Walking commenced at about half past ten. My destination for the day: the southern end of the Hawke Hills. Upon reaching the eastern extremity of The Drop Long Pond I found another part of the old ATV trail that I’d happened upon the day before. I followed it until I had to turn north. The trail continued east towards Paradise Pond and Butler’s Pond. Branching off the ATV trail was a worn track on the marsh that led directly to the shore of The Drop Long Pond. Since it didn’t have the two distinct tire tracks of an ATV trail, I surmised that it might be wear caused by snowmobile traffic. Although there’s a ban on snowmobile use in the Reserve, I wouldn’t be surprised if snowmobiles come to that area in winter. There are cabins fairly close by and good ice-fishing to be had in the Salmonier River watershed.

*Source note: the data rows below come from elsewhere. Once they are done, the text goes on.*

First-principles data

1. ordered GeS$_{0.5}$Se$_{0.5}$, two-dimensional crystal, +2% uniaxial strain along the shortest lattice vector: DFT-HSE06 computed smallest direct gap 1.485 eV
2. GaAl4Sb5 (space group Imm2), +2% uniaxial strain along [010]: HSE06@PBE computed smallest direct gap 1.611 eV [experiment: Al0.8Ga0.2Sb (alloy, F-43m): band gap = 1.49 eV (300 K, cast ingot, p-type 8.6e17 to 2.8e18 cm-3, optical)]
3. cubic lead titanate (space group Pm-3m, cubic), P = 2.5 GPa: DFT-HSE06 computed smallest direct gap 2.761 eV
4. In$_5$AlSb$_6$ (space group Cm, monoclinic): r2SCAN+SOC (remark: doubtful: the gap is so narrow that the bands may be crossed or inverted) computed smallest direct gap 0.080 eV
5. chalcopyrite ZnGeAs2 (space group I-42d), on the lattice of ZnSiAs2: PBE+D3(BJ) computed smallest direct gap 0.486 eV [experiment: unstrained ZnGeAs2 (chalcopyrite, I-42d): band gap = 1.16 eV]
6. Ga3Al2BN6 (space group Cm), at 6 GPa: rSCAN computed smallest direct gap 3.814 eV
7. 6H-silicon carbide (space group P6$_3$mc, hexagonal): GLLB-SC computed smallest direct gap 4.444 eV [experiment: SiC (cubic, F-43m): smallest direct gap = 6.0 eV (300 K)]
8. zinc metasilicate (space group R32, rhombohedral), under uniaxial strain of -1% in the [0001] direction: HSE06@PBE computed smallest direct gap 5.789 eV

My first bearing that day presented me with nothing overly unusual. I walked over marshes and barren ground to the pond directly north of The Drop, then to the pond directly north of that. Through the tuckamore and wooded areas I found old caribou trails. Along the way I scared up a few partridge. As usual they gave me a good start. One of them was only a few feet away, close enough that I could see his tiny pink tongue when he opened his mouth to sound the distinctive partridge warning-chuckle.
At the next pond to the north, the one just southwest of Big Island Pond, I stopped for lunch and considered my next move. It was then about midday. The clouds had lifted a great deal, revealing the high places, but showers occasionally swept through, shrouding the hills for a spell and spilling dampness upon me. The southern end of the ridge that constitutes the Hawke Hills was now in view. It presented itself as an impressive and imposing rocky summit. According to my plan, this high ground was to be my way out to the Trans-Canada Highway. However, I worried that if the cloudy and foggy weather persisted it would be an impractical route. Since the warmth of the afternoon was causing the clouds to lift for the time being, I considered making a dash immediately for the TCH while the weather was good, instead of spending another night in the woods. Still undecided, I made haste for some small ponds located just below the end of the ridge.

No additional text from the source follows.